Rookie Goaltender Don Edwards calls himself a six-by-four—the dimensions of the goal mouth. His Buffalo Sabre teammates call him Penguin—sorry, Mr. Cey, there are two of you now—because when he shuffles into position for Buffalo, one set of toes points northeast, toward Syracuse, while the other points in a northwesterly direction, toward Erie, Pa. They also call him Donnie Dark, for, uh, darker reasons. His captain, Danny Gare, all 5'9" of him, calls Edwards "the little guy." And everyone in Buffalo calls him the Answer.
The question, of course, has been the Buffalo Sabres' goaltending, and it has been asked since the team was organized in 1970. Forgettables Gary Bromley, Joe Daley, Rocky Farr and Al Smith are among the nine goalies who have minded the nets during Buffalo's eight years in the NHL. Roger Crozier and Gerry Desjardins, the two legitimate major league goalies the Sabres have had (Desjardins is still with the team but has played in only three games this season), had histories of injuries and inconsistency and, as a result, the position was never entirely settled. Now it is. The 22-year-old Edwards is likely to be Buffalo's goalie for a long, long time.
Since being called up from the Sabres' Hershey farm club two-thirds of the way through last season, Edwards has played in 85 of Buffalo's 91 games, and has posted a remarkable 2.59 goals-against average.

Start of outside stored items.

Simulation summary

Calculations on BaSbAs in P21/m, #11 (ε = +1% along [001], all other strain components zero) with r2SCAN (remark: doubtful) yield a density of states within about 0.2 eV of the Fermi level of 0.293 states/eV per atom.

{"formula": "tetragonal NiCo2O4 (nickel cobaltite)", "sg": "I41/amd, tetragonal", "case": "Pt_Ni, 1/4 substitution", "xc": "BEEF-vdW", "density of states N(E) averaged over approximately EF ± 0.4 eV [states/eV per atom]": 0.568, "spin polarisation near the Fermi level [%]": -46.43, "net spin magnetization integrated over the cell [μB]": 7.915, "maximum spin magnetic moment on a single atom [μB]": 1.342}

{"compound": "CuFeI4", "space_group": "No. 82", "method": "r²SCAN+rVV10", "largest atomic magnetic moment [μ_B]": 3.65, "magnetization [T]": 0.00, "magnetic energy difference ΔE = E_other − E_FM (lowest-energy other order) [meV per magnetic atom]": -30}
{"compound": "SrGe4N6", "space_group": "No. 8", "method": "r2SCAN", "formation energy from the elements [eV/atom]": -0.35}
{"compound": "LuMgPt", "space_group": "No. 62", "method": "r2SCAN", "formation energy from the elements [eV/atom]": -1.02}
{"compound": "As3PO2S4", "space_group": "No. 2", "method": "r²SCAN+D4", "calculated VBM–CBM gap [eV]": 2.95}
{"compound": "LaEuAl2O6", "space_group": "No. 225", "method": "r2SCAN", "formation energy from the elements [eV/atom]": -3.43}
{"compound": "MnCuGe", "space_group": "Pnma", "method": "r2SCAN", "crystal density [g/cm3]": 7.47, "cohesion energy [eV/atom]": 3.78, "total DOS at the Fermi energy [per eV per atom]": 0.33}
{"compound": "LiGaSi2O6", "space_group": "C2", "system": "temperature: 1200", "method": "PET-MAD corrected by r²SCAN, by heating in classical dynamics", "lowest temperature at which the thermally averaged structure changes symmetry on heating in MD with a DFT-corrected force field [K]": 112}
{"compound": "CuSe2Br", "space_group": "No. 14", "method": "r²SCAN+D4", "net magnetization [μ_B/atom]": 0.00}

During that time he has played more minutes and won more games than any goalie in the NHL. Edwards thrives on the work. "Right now I just can't get enough hockey," he says. Edwards was recently observed watching a Toronto-Minnesota game on television while listening to a Chicago-Boston game on radio. "It's how I learn," he explains. "You watch. You listen. You keep a mental book on players. I'm the best learner in the world."
Before each game Edwards chants a phrase he found in the autobiography of Soviet Goalie Vladislav Tretiak: "I must play well; I must not betray my teammates." Behind it all is a positive attitude that Edwards could put in a book called I'm O.K., I'm a Six-by-Four. "I feel we've got to win every game 1-0," he says. " Gerry Cheevers [ Boston's injured goaltender] has a great saying: 'You get me two goals and you've won the game." I'm the same way but I say, 'You get me one.' Then it's Stonesville. When I'm in there, I'm a six-by-four. I'm a board. It's all mental. You just get the old board out and stand it up. Like a golfer standing over a 10-foot putt. He wills the damn thing in the hole. I will the puck out."

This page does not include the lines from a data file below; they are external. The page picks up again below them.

DFT-r2SCAN run on Ca1 Mn1 O1 Se1 in #36, absolute temperature 300 K finished: lattice thermal conductivity = 3.7 W/(m K), isotopically pure lattice thermal conductivity = 3.7 W/(m K), lattice thermal conductivity in 100 nm grains = 2.6 W/(m K), lattice thermal diffusivity = 2.0 mm²/s, isochoric heat capacity = 1.89 MJ/(m³ K), heat capacity weighted anharmonic linewidth percent of frequency = 1.9
r2SCAN+U run on 9R-BaMnO3 in #166, absolute temperature 600 K finished: lattice thermal conductivity = 3.2 W/(m K), isotopically pure lattice thermal conductivity = 3.2 W/(m K), lattice thermal conductivity in 100 nm grains = 2.7 W/(m K), lattice thermal diffusivity = 1.1 mm²/s, isochoric heat capacity = 2.98 MJ/(m³ K), heat capacity weighted anharmonic linewidth percent of frequency = 3.2
r2SCAN+U run on Mg2MnO4 in Cmmm, at 300 K finished: lattice thermal conductivity = 23 W/(m K), isotopically pure lattice thermal conductivity = 23 W/(m K), lattice thermal conductivity in 100 nm grains = 15 W/(m K), lattice thermal diffusivity = 7.9 mm²/s, isochoric heat capacity = 2.86 MJ/(m³ K), heat capacity weighted anharmonic linewidth percent of frequency = 0.96
DFT-r2SCAN run on paratellurite (TeO2), absolute temperature 300 K finished: lattice thermal conductivity (a) = 3.2 W/(m K), lattice thermal conductivity (b) = 3.2 W/(m K), lattice thermal conductivity (c) = 3.4 W/(m K) [measured: thermal conductivity 3 W/(m K) (paratellurite, in the basal plane), thermal conductivity 3 W/(m K) (paratellurite, single crystal)]
r2SCAN+U run on Mn3 Ni2 O8 in #12, absolute temperature 300 K finished: lattice thermal conductivity = 28 W/(m K), isotopically pure lattice thermal conductivity = 28 W/(m K), lattice thermal conductivity in 100 nm grains = 13 W/(m K), lattice thermal diffusivity = 9.4 mm²/s, isochoric heat capacity = 2.96 MJ/(m³ K), heat capacity weighted anharmonic linewidth percent of frequency = 0.81
r2SCAN+rVV10 run on As1 Cd1 P1 Sn1 in #24, absolute temperature 300 K finished: lattice thermal conductivity (a) = 10 W/(m K), lattice thermal conductivity (b) = 11 W/(m K), lattice thermal conductivity (c) = 10 W/(m K)
r2SCAN+rVV10 run on Br2 C1 Y2 in #166, absolute temperature 300 K finished: lattice thermal conductivity = 6.9 W/(m K), isotopically pure lattice thermal conductivity = 7.0 W/(m K), lattice thermal conductivity in 100 nm grains = 4.6 W/(m K), lattice thermal diffusivity = 4.3 mm²/s, isochoric heat capacity = 1.60 MJ/(m³ K), heat capacity weighted anharmonic linewidth percent of frequency = 1.7
r2SCAN+U run on Mn2 Na14 O9 in #147, absolute temperature 300 K finished: lattice thermal conductivity = 4.1 W/(m K), isotopically pure lattice thermal conductivity = 4.1 W/(m K), lattice thermal conductivity in 100 nm grains = 3.0 W/(m K), lattice thermal diffusivity = 1.6 mm²/s, isochoric heat capacity = 2.57 MJ/(m³ K), heat capacity weighted anharmonic linewidth percent of frequency = 4.2
DFT-r2SCAN run on O12 Sc4 Zr3 in #2, absolute temperature 300 K finished: lattice thermal conductivity = 3.6 W/(m K), isotopically pure lattice thermal conductivity = 3.6 W/(m K), lattice thermal conductivity in 100 nm grains = 2.6 W/(m K), lattice thermal diffusivity = 1.3 mm²/s, isochoric heat capacity = 2.69 MJ/(m³ K), heat capacity weighted anharmonic linewidth percent of frequency = 3.4
r2SCAN+U run on BaCr2O4 in Pmmn, at 300 K finished: lattice thermal conductivity = 15 W/(m K), isotopically pure lattice thermal conductivity = 16 W/(m K), lattice thermal conductivity in 100 nm grains = 11 W/(m K), lattice thermal diffusivity = 6.5 mm²/s, isochoric heat capacity = 2.35 MJ/(m³ K), heat capacity weighted anharmonic linewidth percent of frequency = 0.78
DFT-r2SCAN run on Ca5 P6 Sn2 in #55, absolute temperature 300 K finished: lattice thermal conductivity = 2.2 W/(m K), isotopically pure lattice thermal conductivity = 2.2 W/(m K), lattice thermal conductivity in 100 nm grains = 1.7 W/(m K), lattice thermal diffusivity = 1.4 mm²/s, isochoric heat capacity = 1.60 MJ/(m³ K), heat capacity weighted anharmonic linewidth percent of frequency = 2.2
DFT-r2SCAN run on Ba2 Lu1 O6 Ru1 in #225, absolute temperature 300 K finished: lattice thermal conductivity = 7.6 W/(m K), isotopically pure lattice thermal conductivity = 7.6 W/(m K), lattice thermal conductivity in 100 nm grains = 5.2 W/(m K), lattice thermal diffusivity = 3.1 mm²/s, isochoric heat capacity = 2.41 MJ/(m³ K), heat capacity weighted anharmonic linewidth percent of frequency = 1.6
DFT-r2SCAN run on Al1 B1 S4 Zn1 in #82, absolute temperature 600 K finished: lattice thermal conductivity (a) = 6.0 W/(m K), lattice thermal conductivity (b) = 6.0 W/(m K), lattice thermal conductivity (c) = 7.3 W/(m K)
DFT-r2SCAN run on As1 Cd2 Ge2 P3 in #5, absolute temperature 300 K finished: lattice thermal conductivity (a) = 10 W/(m K), lattice thermal conductivity (b) = 9.8 W/(m K), lattice thermal conductivity (c) = 11 W/(m K)
DFT-r2SCAN run on Al1 As1, absolute temperature 300 K finished: lattice thermal conductivity = 100 W/(m K), isotopically pure lattice thermal conductivity = 100 W/(m K), lattice thermal conductivity in 100 nm grains = 28 W/(m K), lattice thermal diffusivity = 64 mm²/s, isochoric heat capacity = 1.59 MJ/(m³ K), heat capacity weighted anharmonic linewidth percent of frequency = 0.28 [measured: thermal conductivity 0.8 W/(cm K) (300 K)]
DFT-r2SCAN run on Ag1 Ba3 Bi1 O6 in #167, absolute temperature 300 K finished: lattice thermal conductivity = 1.5 W/(m K), isotopically pure lattice thermal conductivity = 1.5 W/(m K), lattice thermal conductivity in 100 nm grains = 1.2 W/(m K), lattice thermal diffusivity = 0.70 mm²/s, isochoric heat capacity = 2.09 MJ/(m³ K), heat capacity weighted anharmonic linewidth percent of frequency = 5.9
r2SCAN+U run on Ge1 Ni1 O3 in #148, absolute temperature 600 K finished: lattice thermal conductivity (a) = 8.5 W/(m K), lattice thermal conductivity (b) = 8.5 W/(m K), lattice thermal conductivity (c) = 7.5 W/(m K)
DFT-r2SCAN run on F2 Sr2 Te1 in #139, absolute temperature 300 K finished: lattice thermal conductivity = 4.0 W/(m K), isotopically pure lattice thermal conductivity = 4.1 W/(m K), lattice thermal conductivity in 100 nm grains = 3.0 W/(m K), lattice thermal diffusivity = 2.4 mm²/s, isochoric heat capacity = 1.70 MJ/(m³ K), heat capacity weighted anharmonic linewidth percent of frequency = 2.0
r2SCAN+U run on CoInGaO4 in Imma, at 300 K finished: lattice thermal conductivity = 22 W/(m K), isotopically pure lattice thermal conductivity = 22 W/(m K), lattice thermal conductivity in 100 nm grains = 9.0 W/(m K), lattice thermal diffusivity = 7.7 mm²/s, isochoric heat capacity = 2.84 MJ/(m³ K), heat capacity weighted anharmonic linewidth percent of frequency = 1.4
DFT-r2SCAN run on La2ZrO5 in Pnma, at 300 K finished: lattice thermal conductivity = 1.9 W/(m K), isotopically pure lattice thermal conductivity = 1.9 W/(m K), lattice thermal conductivity in 100 nm grains = 1.5 W/(m K), lattice thermal diffusivity = 0.85 mm²/s, isochoric heat capacity = 2.19 MJ/(m³ K), heat capacity weighted anharmonic linewidth percent of frequency = 6.9
DFT-r2SCAN run on perovskite BaSnO3, absolute temperature 300 K finished: lattice thermal conductivity = 8.3 W/(m K), isotopically pure lattice thermal conductivity = 8.4 W/(m K), lattice thermal conductivity in 100 nm grains = 6.1 W/(m K), lattice thermal diffusivity = 3.4 mm²/s, isochoric heat capacity = 2.43 MJ/(m³ K), heat capacity weighted anharmonic linewidth percent of frequency = 2.3 [measured: thermal conductivity 9.7 W/(m K) (polycrystal, 95% dense, 295 K, from thermal diffusivity and heat capacity)]
DFT-r2SCAN run on Cu1 S3 Sr1 Y1 in #11, absolute temperature 300 K finished: lattice thermal conductivity = 2.3 W/(m K), isotopically pure lattice thermal conductivity = 2.3 W/(m K), lattice thermal conductivity in 100 nm grains = 1.7 W/(m K), lattice thermal diffusivity = 1.4 mm²/s, isochoric heat capacity = 1.70 MJ/(m³ K), heat capacity weighted anharmonic linewidth percent of frequency = 3.7
DFT-r2SCAN run on Ho1 Na1 S2 in #166, absolute temperature 600 K finished: lattice thermal conductivity (a) = 2.5 W/(m K), lattice thermal conductivity (b) = 2.5 W/(m K), lattice thermal conductivity (c) = 1.0 W/(m K)
r2SCAN+rVV10 run on Ac1 Cl3 in #176, absolute temperature 600 K finished: lattice thermal conductivity (a) = 1.1 W/(m K), lattice thermal conductivity (b) = 1.1 W/(m K), lattice thermal conductivity (c) = 1.9 W/(m K)
DFT-r2SCAN run on Ba1 Cu4 O17 P4 Ti1 in #90, absolute temperature 300 K finished: lattice thermal conductivity (a) = 3.0 W/(m K), lattice thermal conductivity (b) = 3.0 W/(m K), lattice thermal conductivity (c) = 2.0 W/(m K)
r2SCAN+rVV10 run on 2H-MoS2 in P63/mmc, at 300 K finished: lattice thermal conductivity (a) = 98 W/(m K), lattice thermal conductivity (b) = 98 W/(m K), lattice thermal conductivity (c) = 2.2 W/(m K) [measured: thermal conductivity 52 W/(m K) (in the basal plane, 298 K, few-layer, laser-power-dependent Raman), thermal conductivity 4.75 W/(m K) (along c, 295 K, time-domain thermoreflectance)]
DFT-r2SCAN run on Ac3 Cs1 F10 in #225, absolute temperature 300 K finished: lattice thermal conductivity = 1.1 W/(m K), isotopically pure lattice thermal conductivity = 1.1 W/(m K), lattice thermal conductivity in 100 nm grains = 0.94 W/(m K), lattice thermal diffusivity = 0.56 mm²/s, isochoric heat capacity = 2.02 MJ/(m³ K), heat capacity weighted anharmonic linewidth percent of frequency = 7.1
r2SCAN+rVV10 run on As1 Ba2 P1 in #8, absolute temperature 300 K finished: lattice thermal conductivity = 2.8 W/(m K), isotopically pure lattice thermal conductivity = 2.8 W/(m K), lattice thermal conductivity in 100 nm grains = 2.1 W/(m K), lattice thermal diffusivity = 2.3 mm²/s, isochoric heat capacity = 1.25 MJ/(m³ K), heat capacity weighted anharmonic linewidth percent of frequency = 2.0
r2SCAN+rVV10 run on C6H6NO8PrS in #2, absolute temperature 300 K finished: lattice thermal conductivity = 1.9 W/(m K), isotopically pure lattice thermal conductivity = 1.9 W/(m K), lattice thermal conductivity in 100 nm grains = 1.5 W/(m K), lattice thermal diffusivity = 1.0 mm²/s, isochoric heat capacity = 1.89 MJ/(m³ K), heat capacity weighted anharmonic linewidth percent of frequency = 4.3
DFT-r2SCAN run on Bi2 Ca2 O2 S3 in #12, absolute temperature 300 K finished: lattice thermal conductivity = 2.1 W/(m K), isotopically pure lattice thermal conductivity = 2.1 W/(m K), lattice thermal conductivity in 100 nm grains = 1.6 W/(m K), lattice thermal diffusivity = 1.2 mm²/s, isochoric heat capacity = 1.72 MJ/(m³ K), heat capacity weighted anharmonic linewidth percent of frequency = 4.0
r2SCAN+rVV10 run on Ba1 Cs2 S4 Th1 in #10, absolute temperature 300 K finished: lattice thermal conductivity = 1.8 W/(m K), isotopically pure lattice thermal conductivity = 1.8 W/(m K), lattice thermal conductivity in 100 nm grains = 1.4 W/(m K), lattice thermal diffusivity = 1.5 mm²/s, isochoric heat capacity = 1.17 MJ/(m³ K), heat capacity weighted anharmonic linewidth percent of frequency = 1.9
DFT-r2SCAN run on F6 Pd1 Zr1 in #148, absolute temperature 300 K finished: lattice thermal conductivity (a) = 2.8 W/(m K), lattice thermal conductivity (b) = 2.8 W/(m K), lattice thermal conductivity (c) = 4.1 W/(m K)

Edwards, who has curled in enough 10-footers through willpower that his golf handicap is three, has been a six-by-four in some very big games for the Sabres this season. He has the reputation of being a "point hound," playing best when the two points for a win or one for a tie are on the line. "Of our 37 wins, he's probably won 15 or 16 all by himself," says Defenseman Jocelyn Guevremont. Philadelphia and Montreal have been among the victims of his five shutouts. Stonesville. Against the four best teams in the National Hockey League—Montreal, the New York Islanders. Philadelphia and Boston—Edwards has a phenomenal 2.00 goals-against average, and the Sabres have won 10 of the 15 games. That bodes well for Buffalo's hopes in the Stanley Cup playoffs.

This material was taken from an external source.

{"formula": "alpha-LiH₂N", "experiment": "formation enthalpy -179.5 kJ/mol, or -0.4651 eV/atom (single crystal, 298 K)", "xc": "DFT-r2SCAN", "remark": "doubtful: it includes the strain energy of another functional's geometry", "formation energy [eV atom⁻¹]": -0.58}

" Edwards is the reason we're challenging for the second-best record in the league," says George (Punch) Imlach, the only general manager in the Sabres' history. "The team's not going that well. Edwards is."
All season Buffalo has been in a battle with Boston for the Adams Division lead and with the Islanders. Flyers and Bruins for the right to play second fiddle to Montreal's Stradivarius, despite off-seasons from some of the Sabres' big scorers. Says Imlach, "We've got people who've had less than good years, like [Rene] Robert and [Richard] Martin. These are supposed to be superstars, eh? Running around with 20 goals? [Andre] Savard's got 15. So that slack is being taken up by Edwards."
Much credit for Buffalo's 37-13-14 record goes to another rookie, Coach Marcel Pronovost, who has the Sabres thinking as a unit. He has used his bilingual talents to get his message across to the French Connection line of Robert, Martin and Gilbert Perreault, whose firepower (563 goals in their five previous years together) was offset by their deficiencies on defense. Says Defenseman Jim Schoenfeld, "When we lost the puck, the forwards used to say, 'Let the defensemen get it back.' Now we have all five players going on defense. Marcel has us thinking alike."
Pronovost, a slow, brooding man who says nothing lightly, compares Edwards to some of the great ones of his day. "He reminds me a lot of Glenn Hall, with his butterfly style," Pronovost says. "But like [Johnny] Bower, he'll give you a hole, then take it away, and he has quick hands, like [Terry] Sawchuk."
Remarkably, Edwards, whose Uncle Roy played goal for Detroit and Pittsburgh a few years back, did not goaltend in organized hockey until he was 13. "My father wouldn't let me in the goal until I proved I could skate," he says. "He didn't disapprove, he just knew the value of skating to a goalie."